Many beginning writers will make these changes extreme. They will take a murderer or a prostitute and change them into a suburban mom who goes to church each Sunday. Then they wonder why the editor or agent didn't like their heroine. They say, "but I redeem her in the end." These kinds of extremes--while showing that the author is aware of character arc--are too blatant and leave the reader cold at the opening. Why? Readers like to be the point of view character. If that character is too cold, evil or calculating then a reader won't stay with that character to watch them grow. As an author you need to think of character arc in more realistic terms.

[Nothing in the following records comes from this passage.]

The neutral point defect Ne<sub>i</sub> in monoclinic AgAl (P2<sub>1</sub>/m, monoclinic) (32 atoms per supercell) was studied in r²SCAN+rVV10, where its D(E) averaged from about 0.4 eV below to about 0.4 eV above E<sub>F</sub> equals 0.221 states/eV per atom.

tetragonal EuAgSeF (P4/nmm, tetragonal) was studied in PBEsol, where its E<sub>form</sub> equals -2.00 eV per atom.

The point defect Ti<sub>Nb</sub> in hexagonal NbNiB (P-62m, hexagonal) (substituted fraction x = 1/9) was studied in PBEsol, where its ΔE<sub>sub</sub> equals -0.33 eV.

In experiments on CuGaSe2 (I-42d), the band gap is 1.68 eV (bulk). Within HSE06, chalcopyrite copper gallium diselenide (I-42d, tetragonal) is found to have a calculated lowest direct bandgap of 1.358 eV.

The point defect Al<sub>Ge</sub> in rhombohedral PtNi<sub>3</sub>GeSi<sub>3</sub> (R3, rhombohedral) (substituted fraction x = 1/4) was studied in rev-vdW-DF2 (remark: doubtful: it includes the strain energy of another functional's geometry), where its ΔE<sub>sub</sub> equals -1.68 eV.

Within PET-OMAD-S (machine-learned potential), a (010) slab of monoclinic Sc<sub>6</sub>SiSe<sub>3</sub>S<sub>2</sub> (C2/m, monoclinic) (thickness t = 16.8 Å) is found to have a surface energy σ of 1.08 J/m2.

Within r2SCAN, Pt3ZnPb2 (Cmcm) is found to have a B<sub>0</sub> of 112 GPa.

Within r2SCAN, monoclinic Mg<sub>6</sub>W<sub>3</sub>O<sub>14</sub>N (Cm, monoclinic) (dopants close together) (remark: doubtful: two programs disagree under PBEsol) is found to have an energy change ΔE on forming the pair from isolated defects of -2.309 eV.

Calculated properties

Crystal	System	Method	Remark	Result
Si(111) terminated by one H atom per outermost Si atom	reaction Si-H* + SiMe3(NMe2) → Si-SiMe3* + HNMe2 (ligand exchange on a hydrogen-ended surface), cell cross-section 1.15 nm² parallel to the surface	HSE06-D3(BJ)//r2SCAN+rVV10	not checked against measurements	activation energy with respect to the adsorbed reactant 1.37 eV; TS energy vs. separated reactants 0.86 eV; barrier for the back reaction of the adsorbed products 1.33 eV; overall activation energy, largest rise from any state to a later one, with desorption included 1.37 eV
a-SiO₂ (4.1 OH/nm²)	reaction O-H* + Ru(acac)2(CO)2 → O-Ru(acac)(CO)2* + Hacac (Ru(acac)2(CO)2 = bis(acetylacetonato)dicarbonylruthenium) at a full inhibitor layer of acetic acid (bound by AcOH + OH* → C2H3O2* + H2O; 3.4 per nm²), cell footprint 1.45 nm²	r2SCAN+rVV10	not checked against measurements; crowded by its periodic images; from a constrained structure, not a true saddle; one patch of a glass that a learned potential made; other bonds change too; the slab has a lower form	energy barrier with respect to the adsorbed state 2.28 eV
{"formula": "In3YAl2N6", "sg": "Cm", "xc": "PET-OMAD-S (machine-learned potential)", "G_VRH [GPa]": 56.47, "VRH-averaged elastic modulus E [GPa]": 149.4, "Poisson's ratio (Voigt–Reuss–Hill average)": 0.323, "polycrystalline longitudinal elastic wave velocity vl [km s⁻¹]": 6.200, "polycrystalline shear wave velocity [km s⁻¹]": 3.169, "Debye temperature ΘD from the average sound velocity [K]": 437.9}
{"formula": "IrCu", "sg": "#187", "xc": "SevenNet-0 (machine-learned potential)", "G_VRH [GPa]": 68.38, "VRH-averaged elastic modulus E [GPa]": 188.8, "elastic stiffness constant C11 [GPa]": 405.0, "elastic stiffness constant C12 [GPa]": 272.7, "elastic stiffness constant C13 [GPa]": 177.2, "elastic stiffness constant C33 [GPa]": 337.8}
{"formula": "ZrW2HfSi4", "sg": "#6", "xc": "SevenNet-l3i5 (machine-learned potential)", "remark": "doubtful: it relaxed to a cell whose proportions differ from the given one's by over 8%", "G_VRH [GPa]": 63.52, "VRH-averaged elastic modulus E [GPa]": 172.3}
{"formula": "Na3CaBiSe4", "sg": "#215", "xc": "PBEsol", "G_VRH [GPa]": 6.23, "VRH-averaged elastic modulus E [GPa]": 17.58, "elastic stiffness constant C11 [GPa]": 45.88, "elastic stiffness constant C12 [GPa]": 26.73, "elastic stiffness constant C44 [GPa]": 4.64}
Simulation summary

Crystal	Symmetry	System	Theory	Strain normal to the (001) plane [%]
tetragonal Cr2As	P4/nmm	ε_biax = -1% in the (001) plane	DFT-LDA	0.616
Pb2HfTiO6	I4/m	-0.8% biaxial strain in the (001) plane	GGA-PBEsol	0.635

Calculated properties

## TiNbRu₄Al₂ (space group R3̄m), neutral interstitial C (Cᵢ), 32-atom cell, from the pure elements
PBE results
formation energy: 1.28 eV

## YGa₃ (space group P6₃/mmc), neutral Y vacancy defect (Vac_Y), 24-atom cell, Ga-rich
MACE-MPA-0 (machine-learned potential) results
formation energy: 0.51 eV

## GaAlSb₂ (space group P3m1), neutral Ga-on-Sb antisite defect (Ga_Sb) (site 6 of 6), 36-atom cell, from the pure elements
PET-OMat-S+D3(BJ) (machine-learned potential) results
formation energy: 1.08 eV

## ZnZr₂ (space group I4/mmm), neutral Zn vacancy defect (Vac_Zn), 27-atom cell, Zn-rich
r2SCAN+rVV10 results
remark: doubtful: it includes the strain energy of another functional's geometry
formation energy: 1.35 eV

## Ti₂CuAl (space group Cmmm), neutral Ti-on-Al antisite defect (Ti_Al), 32-atom cell, from the pure elements
PET-OMat-S (machine-learned potential) results
formation energy: 1.15 eV

## Ti₂NO (space group R3̄m), neutral N vacancy defect (Vac_N), 28-atom cell, from the pure elements
PET-OMAD-S (machine-learned potential) results
formation energy: 3.29 eV

## CoNiSi₂ (space group P2₁), neutral Si vacancy defect (Vac_Si) (next to 4 Co, 3 Ni and 6 Si), 32-atom cell, from the pure elements
PET-OMat-S (machine-learned potential) results
formation energy: 0.40 eV

## TaMoSSe₃ (space group P3m1), neutral Ta vacancy defect (Vac_Ta), 24-atom cell, from the pure elements
rev-vdW-DF2 results
remark: doubtful: it includes the strain energy of another functional's geometry
formation energy: 3.44 eV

{"compound": "SrCu2Al3", "space_group": "#63", "system": "neutral boron interstitial (B_i), 24-atom cell, from the pure elements", "method": "MACE-MPA-0 (machine-learned potential)", "E_form [eV]": 0.95}
{"compound": "Pd6NiCu", "space_group": "#12", "system": "neutral palladium vacancy defect (Vac_Pd) (next to 3 Cu, 1 Ni and 8 Pd), 32-atom cell, from the pure elements", "method": "WC", "remark": "doubtful: it includes the strain energy of another functional's geometry", "E_form [eV]": 1.69}
{"compound": "Ac2MnO2Se2", "space_group": "#2", "system": "neutral native selenium interstitial (Se_i), 28-atom cell, from the pure elements", "method": "GGA-PBEsol", "E_form [eV]": 1.37}
{"compound": "Ba2Au5Ge3", "space_group": "#115", "system": "neutral gold-on-germanium antisite defect (Au_Ge) (4-fold site), 30-atom cell, from the pure elements", "method": "GGA-PBEsol", "E_form [eV]": -0.26}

A simple tool to use is the W. Think about who your character is in the beginning and why the reader cares about them. Ex: Harry Potter-an orphan living with uncaring family. Now think of four turning points in their development. Keep them subtle. Ex: things go downhill for Harry with his family until the first turning point for his character-Hagrid from Hogwarts arrives. From there things get better. Harry learns he is more than a mere orphan. His adventure into a new life begins. But things can't stay wonderful or the story would be over. So then next turning point arrives. (Think W --down, then up, now down.) Harry realizes that he must believe in himself even when others don't if he is to help his new friends. The final turning point things turn up-but subtly. In the end Harry returns to being the boy in the closet, but he now knows he is more than that. And that carries him into the next phase of his life.
Each character in your story should have their own subtle W. Whether you plot or write by the seat of your pants, having character W's will help you build a better story.